◆ **Activity**
According to the essay on economic growth and the environment, by nearly how many people has China's industrialisation reduced the number living below the International Poverty Line in the last 40 years?

In a world where governments pursue prosperity at all costs, humanity’s blind faith in economic development has become misguided. While economic growth has historically improved living standards, industrialised economies still continue to chase these superficial numbers, even as global biodiversity loss amounts to USD 10 trillion annually (Biodiversity, 2025) and over 22.5 million people are displaced per year due to weather-related disasters (Torres and Casey, 2017). The innovations of tomorrow cannot be relied upon to solve the problems of today. To ensure long-term stability, policymakers must adopt sustainable strategies that put the environment at the centre of economic planning, ensuring that progress does not come at the sacrifice of our world’s future.

 

For citizens of all too many developing countries, economic growth is indeed vital to achieve a basic standard of living. World Bank data shows that 8.5% of the global population, almost 700 million people, live on less than $2.15 per day in extreme poverty (Poverty Overview, 2024). Based on history, industrialisation seems to be the sole answer to this problem: it has lifted millions out of poverty, catalysed infrastructure development and technological advancement, and created many jobs (Müller, 2024). In the last 40 years, China’s industrialisation has reduced the number of people below the International Poverty Line by nearly 800 million (China, 2022). Nonetheless, tangible improvements in the basics of life happen way before a country’s per capita income reaches the level of advanced industrialised economies (Friedman, 2006). Over the past three decades of economic growth in the US, living standards have barely improved, and life expectancy has increased by less than 1% (O’Neill, 2024). Despite this fact, industrialised countries continue to blindly pursue economic prosperity at the expense of global health, threatening the future with a preponderance of catastrophic climatic events (Sturm et al., 2025). Even in emerging economies, blindly prioritising economic growth with inadequate supporting frameworks only exacerbates income inequality and lowers average living standards. In sub-Saharan Africa, for every 1 percentage point increase in GDP per year, an average of nearly 130,000 people per country fell into extreme poverty (Ecker, Ortiz-Juarez and Molina, 2023) as the poorest were left behind without sufficient investment in infrastructure and governance. Prioritising sustainable growth, both for communities and the environment, is vital to translating economic expansion into welfare gains.

◆ **Data extract**

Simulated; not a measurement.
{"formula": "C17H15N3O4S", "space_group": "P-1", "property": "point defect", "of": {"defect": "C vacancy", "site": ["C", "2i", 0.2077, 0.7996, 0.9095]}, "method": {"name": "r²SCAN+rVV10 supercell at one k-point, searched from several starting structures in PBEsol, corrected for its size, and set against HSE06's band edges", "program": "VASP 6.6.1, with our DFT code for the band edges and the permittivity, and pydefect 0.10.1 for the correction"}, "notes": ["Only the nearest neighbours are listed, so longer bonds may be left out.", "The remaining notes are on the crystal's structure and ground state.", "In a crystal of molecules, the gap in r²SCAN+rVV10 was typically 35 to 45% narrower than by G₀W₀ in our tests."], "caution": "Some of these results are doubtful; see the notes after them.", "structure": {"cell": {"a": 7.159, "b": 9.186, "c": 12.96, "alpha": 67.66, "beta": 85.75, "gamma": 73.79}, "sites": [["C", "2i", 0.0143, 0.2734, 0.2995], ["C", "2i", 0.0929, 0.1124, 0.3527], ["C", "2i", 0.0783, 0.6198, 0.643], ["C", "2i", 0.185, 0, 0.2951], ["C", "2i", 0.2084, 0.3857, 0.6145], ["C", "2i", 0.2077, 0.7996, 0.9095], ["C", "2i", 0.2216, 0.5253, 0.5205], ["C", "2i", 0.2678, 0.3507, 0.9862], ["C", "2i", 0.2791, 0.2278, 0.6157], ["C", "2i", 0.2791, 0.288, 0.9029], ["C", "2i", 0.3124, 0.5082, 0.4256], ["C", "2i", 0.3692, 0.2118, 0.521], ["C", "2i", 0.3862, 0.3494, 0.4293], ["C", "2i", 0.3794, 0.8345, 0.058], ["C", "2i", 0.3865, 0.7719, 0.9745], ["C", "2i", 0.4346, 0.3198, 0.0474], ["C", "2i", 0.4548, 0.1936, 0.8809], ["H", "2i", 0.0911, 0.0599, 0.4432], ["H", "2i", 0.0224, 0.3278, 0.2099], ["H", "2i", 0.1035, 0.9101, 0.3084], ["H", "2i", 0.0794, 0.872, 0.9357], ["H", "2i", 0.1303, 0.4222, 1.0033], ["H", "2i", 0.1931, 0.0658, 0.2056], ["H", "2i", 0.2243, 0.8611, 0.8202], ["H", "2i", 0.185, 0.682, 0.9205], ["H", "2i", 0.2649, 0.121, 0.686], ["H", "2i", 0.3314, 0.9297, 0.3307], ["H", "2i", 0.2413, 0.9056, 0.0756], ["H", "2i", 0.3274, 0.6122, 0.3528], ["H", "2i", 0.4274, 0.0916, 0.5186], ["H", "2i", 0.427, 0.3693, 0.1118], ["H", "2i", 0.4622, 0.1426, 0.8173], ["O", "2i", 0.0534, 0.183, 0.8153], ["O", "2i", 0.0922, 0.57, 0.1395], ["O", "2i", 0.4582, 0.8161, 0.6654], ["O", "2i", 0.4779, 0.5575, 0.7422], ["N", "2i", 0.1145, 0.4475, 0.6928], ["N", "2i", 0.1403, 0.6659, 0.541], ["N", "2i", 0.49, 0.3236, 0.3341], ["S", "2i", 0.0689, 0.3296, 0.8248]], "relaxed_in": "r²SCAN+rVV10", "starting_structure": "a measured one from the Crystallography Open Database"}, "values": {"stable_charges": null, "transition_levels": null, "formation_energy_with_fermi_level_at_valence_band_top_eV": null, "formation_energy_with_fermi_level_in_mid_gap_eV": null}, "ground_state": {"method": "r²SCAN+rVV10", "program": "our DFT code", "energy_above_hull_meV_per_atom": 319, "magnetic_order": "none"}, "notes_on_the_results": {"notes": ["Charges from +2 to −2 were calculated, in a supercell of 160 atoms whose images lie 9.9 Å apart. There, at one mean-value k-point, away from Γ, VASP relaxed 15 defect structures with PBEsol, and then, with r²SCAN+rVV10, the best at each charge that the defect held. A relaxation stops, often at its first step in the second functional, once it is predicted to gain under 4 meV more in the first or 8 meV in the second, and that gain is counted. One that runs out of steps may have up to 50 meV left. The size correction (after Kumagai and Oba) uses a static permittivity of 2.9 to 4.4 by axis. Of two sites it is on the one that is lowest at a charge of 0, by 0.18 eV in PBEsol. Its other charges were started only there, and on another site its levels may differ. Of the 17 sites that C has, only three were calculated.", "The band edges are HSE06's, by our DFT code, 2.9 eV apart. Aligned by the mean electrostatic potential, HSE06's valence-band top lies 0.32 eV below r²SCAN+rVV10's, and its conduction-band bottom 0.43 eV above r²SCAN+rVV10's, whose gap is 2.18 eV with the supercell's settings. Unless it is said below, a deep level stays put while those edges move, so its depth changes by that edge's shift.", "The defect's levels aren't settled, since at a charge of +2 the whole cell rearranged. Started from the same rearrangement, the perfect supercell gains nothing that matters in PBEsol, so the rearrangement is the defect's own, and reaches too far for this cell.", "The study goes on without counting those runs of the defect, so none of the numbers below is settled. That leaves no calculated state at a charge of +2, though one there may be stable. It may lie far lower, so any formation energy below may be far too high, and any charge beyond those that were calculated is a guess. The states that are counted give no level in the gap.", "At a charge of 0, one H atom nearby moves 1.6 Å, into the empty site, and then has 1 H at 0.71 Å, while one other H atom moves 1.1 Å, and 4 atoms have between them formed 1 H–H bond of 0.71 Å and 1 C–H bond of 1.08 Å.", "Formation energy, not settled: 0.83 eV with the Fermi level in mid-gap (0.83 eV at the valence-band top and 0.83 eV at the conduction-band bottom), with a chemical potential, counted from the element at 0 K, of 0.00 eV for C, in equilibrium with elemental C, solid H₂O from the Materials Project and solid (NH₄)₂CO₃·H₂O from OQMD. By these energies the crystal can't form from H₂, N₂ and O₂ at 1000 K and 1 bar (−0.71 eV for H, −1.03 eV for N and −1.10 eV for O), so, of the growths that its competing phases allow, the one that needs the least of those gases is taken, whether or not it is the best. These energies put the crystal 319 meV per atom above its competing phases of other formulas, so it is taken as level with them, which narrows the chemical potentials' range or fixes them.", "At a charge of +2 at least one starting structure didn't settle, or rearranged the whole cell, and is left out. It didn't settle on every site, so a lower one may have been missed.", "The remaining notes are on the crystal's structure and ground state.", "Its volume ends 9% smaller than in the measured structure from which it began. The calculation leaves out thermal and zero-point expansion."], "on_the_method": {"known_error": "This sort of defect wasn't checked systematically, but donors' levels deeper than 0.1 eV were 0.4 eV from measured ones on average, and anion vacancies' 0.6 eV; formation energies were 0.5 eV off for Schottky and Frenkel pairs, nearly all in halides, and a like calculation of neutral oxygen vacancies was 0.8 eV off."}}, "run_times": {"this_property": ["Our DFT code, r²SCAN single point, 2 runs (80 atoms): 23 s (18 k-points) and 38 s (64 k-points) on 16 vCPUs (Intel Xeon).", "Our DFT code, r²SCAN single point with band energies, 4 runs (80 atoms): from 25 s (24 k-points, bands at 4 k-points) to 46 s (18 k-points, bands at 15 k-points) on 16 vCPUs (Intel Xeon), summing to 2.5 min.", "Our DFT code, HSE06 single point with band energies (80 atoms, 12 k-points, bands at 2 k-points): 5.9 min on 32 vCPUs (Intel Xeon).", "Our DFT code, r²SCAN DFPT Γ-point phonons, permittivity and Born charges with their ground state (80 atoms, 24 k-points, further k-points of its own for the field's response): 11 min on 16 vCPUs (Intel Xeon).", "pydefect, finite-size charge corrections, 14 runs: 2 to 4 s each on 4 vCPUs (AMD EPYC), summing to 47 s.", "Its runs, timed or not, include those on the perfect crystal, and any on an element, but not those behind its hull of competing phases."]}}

◆ **Result**
Nearly 800 million people.